Not a deal breaker by any stretch, but you do need to factor in sufficient charging locations as you go about your trip.
Which is why, after a serene breakfast at Talula Hill Farm and Resort, the cars made a quick pitstop at Shell Skudai R&R in order to get some much-needed power. There were also charging stations located at the Anantara Resort, which we generously occupied (sorry other EV owners!).
But, as you can clearly see, we didn’t even need to leave the resort in order to get a full battery, all ready for the next day’s festivities.
Yes, depending on battery capacity, you may need to plug in more times than someone else needs to top up fuel, but that doesn’t mean an EV can’t survive the “harsh” Malaysian peninsula.
Plan in advance, and your journey can be as seamless as a relaxing cup of coffee by a hillside.
the Ioniq 5 has a trick up its sleeve too.
Hyundai has included a unique feature in the Ioniq 5; external Vehicle-to-Load (V2L) functionality.
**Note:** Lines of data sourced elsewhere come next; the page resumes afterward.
We ran Ziman's formula (on r²SCAN's electron-phonon coupling, with PBEsol's spin-orbit correction) on RaTa7O9 (space group P4/mmm) and found that its relative temperature coefficient of the electron-phonon resistivity, d(ln ρ)/dT, at 300 K is 0.394 % per K.

We ran DFT-r2SCAN on Pd2InAl (space group P4/mmm, #123) and found that its mean atomic volume is 16 Å^3/atom.

When β-SrGe(PO4)2 is calculated with a calculation of effective masses (r²SCAN on HSE06's structure, without spin-orbit coupling), the electron effective mass for density of states calculations is 0.65 m₀, the DOS effective mass m_d* for holes is 3.56 m₀, the mean hole effective mass m_h* is 2.04 m₀, the minimum energy separation to the next conduction band for states near the CBM is 1.79 eV, the electron effective mass in the lightest direction is 0.47 m₀ and the effective electron mass m_n* in the direction of largest mass is 0.88 m₀.

When RuSi2 (space group Cmce, #64) is calculated with DFT-r2SCAN, the density is 6.25 g cm⁻³, the energy above the lowest-energy combination of other phases is -46 meV per atom and the atomization energy per atom is 5.77 eV atom⁻¹.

First-principles data

## Hf2PtS2Se4 [P3m1]
DFT-HSE06 results
m_e*: 0.55 m₀

## AsB3PSb [P3m1]
DFT-r2SCAN results
m_e*: 0.32 m₀

## AlAuHf [F-43m]
WC results
m_e*: 0.30 m₀

## AlAs2Ga4P3 [R3m]
DFT-r2SCAN results
remark: doubtful
m_e*: 0.20 m₀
DFT results

hydrogen interstitial in a-InGaZnO4, per-site values, averaged | DFT-r2SCAN (remark: a learned potential made the glass; not checked against measurements; some of its traps are shallow in r2SCAN, and may ionise in a larger cell) | formation energy difference ΔEf (OH adjacent to two trapped electrons − hydride, q = -1): -0.30 eV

First-principles data

## GeSi7 [C2/m], neutral Si vacancy (site 1 of 7), 48-atom cell, Ge-rich
DFT (PBEsol) results
energy of formation: 3.31 eV

## TiCuAl3 [#156]
OFR2 results
density of states N(E) averaged over approximately EF ± 0.4 eV: 0.574 states/eV per atom

## InGa3Se3S [Pm], sheet, 1 layer
rVV10 results
CBM depth below vacuum: 4.56 eV

## ScPd4Au3 (100) surface [#139], 4.1 Å film
HSE06 hybrid DFT results
remark: doubtful: it includes the strain energy of another functional's geometry
surface energy γ: 1.35 J m⁻²

## MgAg2GeS4 [#82], Se on the S site (SeS), 1 in 16
r2SCAN+D3(BJ) results
remark: doubtful: it includes the strain energy of another functional's geometry
substitution energy: 0.39 eV

## Pb2SnSe2Te [#164], I on the Te site (ITe), 1 in 4
r2SCAN meta-GGA results
substitution energy: 0.22 eV

## LiNbO2 [P63/mmc], Re substituting for Li, 1 in 8
r2SCAN meta-GGA results
theoretical widest DOS gap near the Fermi level EF: 0.632 eV
theoretical gap between the highest occupied and lowest unoccupied levels: 0.632 eV

## AuAsTe [#29], 2D sheet, 1 layer
HISS results
ionization potential: 5.23 eV

## BaMgAsF (100) surface [#129], 13.1 Å film
N12-SX results
CBM depth below vacuum: 1.85 eV

## Ca2MoO5 [#5]
DFT (PBEsol) results
remark: without LO-TO splitting
ω_max(Γ): 800 cm⁻¹

## Ta3TiV6Cu2 [#160]
DFT (PBEsol) results
formation enthalpy: -0.01 eV per atom

## MgNi2As (010) surface [#63], 14.4 Å film
mTASK results
density of states N(E) averaged over approximately EF ± 0.2 eV: 0.370 states/eV per atom

## Co5Pd3 [#160]
r2SCAN meta-GGA results
density of states N(E) averaged over approximately EF ± 0.2 eV: 0.818 states/eV per atom
spin polarization around the Fermi energy: -65.12 %
highest spin magnetic moment among all atomic sites: 2.154 μB

## Sc5As4Se [I4/m]
HSE06 hybrid DFT results
remark: doubtful: it includes the strain energy of another functional's geometry
formation enthalpy: -1.69 eV per atom

## Mg4Ga2N [#141], neutral N self-interstitial (N_{i}), 28-atom cell
rev-vdW-DF2 results
density of states N(E) averaged over approximately EF ± 0.4 eV: 0.201 states/eV per atom

## NbS2 (niobium disulfide) [#166], 2D sheet, 1 layer
DFT-LDA results
density of states N(E) averaged over approximately EF ± 0.2 eV: 0.644 states/eV per atom

## Mg4PdAu2 [#166]
HSE06 hybrid DFT results
theoretical band gap: 0.00 eV

## Gd3Cu3Sb4 [#220], neutral Sb on the Cu site (SbCu), 40-atom cell, from the pure elements
MACE-MPA-0 (machine-learned potential) results
energy of formation: 1.75 eV

## Pt8Ag [I4/mmm], neutral Pt vacancy (next to 10 Pt), 27-atom cell
r2SCAN meta-GGA results
avg. 1NN radial relaxation around the defect (+ outward, − inward): -0.089 Å
maximum displacement of a host atom from its unrelaxed position: 0.394 Å

## ScTlIn2Cl6 [#146], Zn on the Tl site (ZnTl), 1 in 4
DFT (PBEsol) results
cell length a: 7.406 Å
unit cell dimension c: 19.15 Å
average of the 6 shortest interatomic distances from the doping site: 2.877 Å
atomic volume change ΔΩ/Ω0: -0.859 %

## W2MnB2 [#127], Re on the Mn site (ReMn), 1 in 6
r2SCAN+rVV10 results
remark: not the ground state
density of states N(E) averaged over approximately EF ± 0.4 eV: 0.368 states/eV per atom
spin polarization around the Fermi energy: -7.07 %
total spin moment ms of the cell: 11.89 μB
highest spin magnetic moment among all atomic sites: 2.485 μB

## Cd6S2SeTe3 [#8]
HSE06 hybrid DFT results
theoretical band gap: 1.25 eV

## InSnI3 [#63], Te on the I site (TeI) (site 2 of 2), 1 in 18
HSE06 hybrid DFT results
remark: doubtful: it includes the strain energy of another functional's geometry
substitution energy: 1.52 eV

## Ba2LaTaO6 [#148], Sc on the Ta site (ScTa), 1 in 4
DFT (PBEsol) results
total spin moment ms of the cell: 2 μB
highest spin magnetic moment among all atomic sites: 0.238 μB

DFT results

Formula; Space group; Case; Theory; Remark; Result
CoYGe; P4/nmm, #129; -; HSE12s; -; average volume per atom 18.1 Å³/atom
Pt9CoMn2; P-3m1, #164; -; optB88-vdW; "not the ground state; doubtful: it includes the strain energy of another functional's geometry"; formation energy per atom -0.21 eV per atom
Al6P5As; P-4m2, #115; uniaxial strain ∥ [001]: +1.6%; DFT-PBEsol; -; "E_strain 1.338 meV atom⁻¹; axial stress under uniaxial loading (tensile positive) 1.335 GPa"
VOs; Pm-3m; -; DFT-PBEsol; -; mean Fermi speed 3.764 10⁵ m/s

Computed values

DFT-r2SCAN predicts that Tl2FePuO8 (P-1) has a volume of 13.5 Å³/atom.

DFT-r2SCAN gives orthorhombic TbNiGe$_3$ (Cmmm) a volume of 17.9 Å³/atom.

DFT-r2SCAN predicts that tetragonal ordered TiIn$_{0.2}$Ga$_{0.8}$ (P4/mmm) has a volume of 16.1 Å³/atom.

DFT-r2SCAN predicts that tetragonal Hf$_2$Ga$_5$ (P4/mbm) has a volume of 18.3 Å³/atom.

DFT-r2SCAN gives tetragonal Hf$_2$Pd$_9$Zn (P4/mmm) a volume of 15.4 Å³/atom.

DFT-r2SCAN gives monoclinic LiVMoO$_6$ (Cm) a volume of 11.6 Å³/atom.

r2SCAN+rVV10 gives triclinic C$_{19}$H$_7$BF$_{10}$O (P$\bar{1}$) a volume of 10.3 Å³/atom.

r2SCAN+rVV10 predicts that monoclinic Li$_3$IBr$_2$ (Cc) has a volume of 26.8 Å³/atom.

Basically, the car can become your mobile generator.
Plugging the adapter into the car’s charging port is literally all that’s required to get the party started. To demonstrate this, the Hyundai folk have graciously set up a portable movie theatre right on the grounds of a completely deserted carpark, powered solely by the Ioniq 5.
Enjoying an episode of Brooklyn 99, beer in hand, sitting on a Hyundai field chair (which you can purchase, by the way) right smack in the middle of nowhere is exactly my kind of peace, and it’s more amazing knowing that all this is powered by the Ioniq 5.
Hyundai, if you wish to try out some outdoor al-fresco steamboat ideas, I’m all ears.
The designers even engineered an inflatable bed that fits snugly in the back of the Ioniq 5, so once you’re ready to settle in for the night, you can just crawl in and gaze at the star-filled sky.
How? With the Ioniq 5’s standard fit panoramic sunroof, of course.
electricity can be your friend.
I’ve driven up North many, many times. But this was the first time I’ve exclusively used EVs to get around. Even though our journey may only cover the Southern part of Malaysia, getting around was just as easy as any ICE vehicle.
And it was quite the sight to pull up to the petrol stations, waving off the pump attendant, and heading straight in just for a box of good-value ice cream.
The Hyundai Ioniq 5 proves that you can have a great time in Malaysia. All you’ve got to do is grab the motivation to pack your passport and head for the land borders.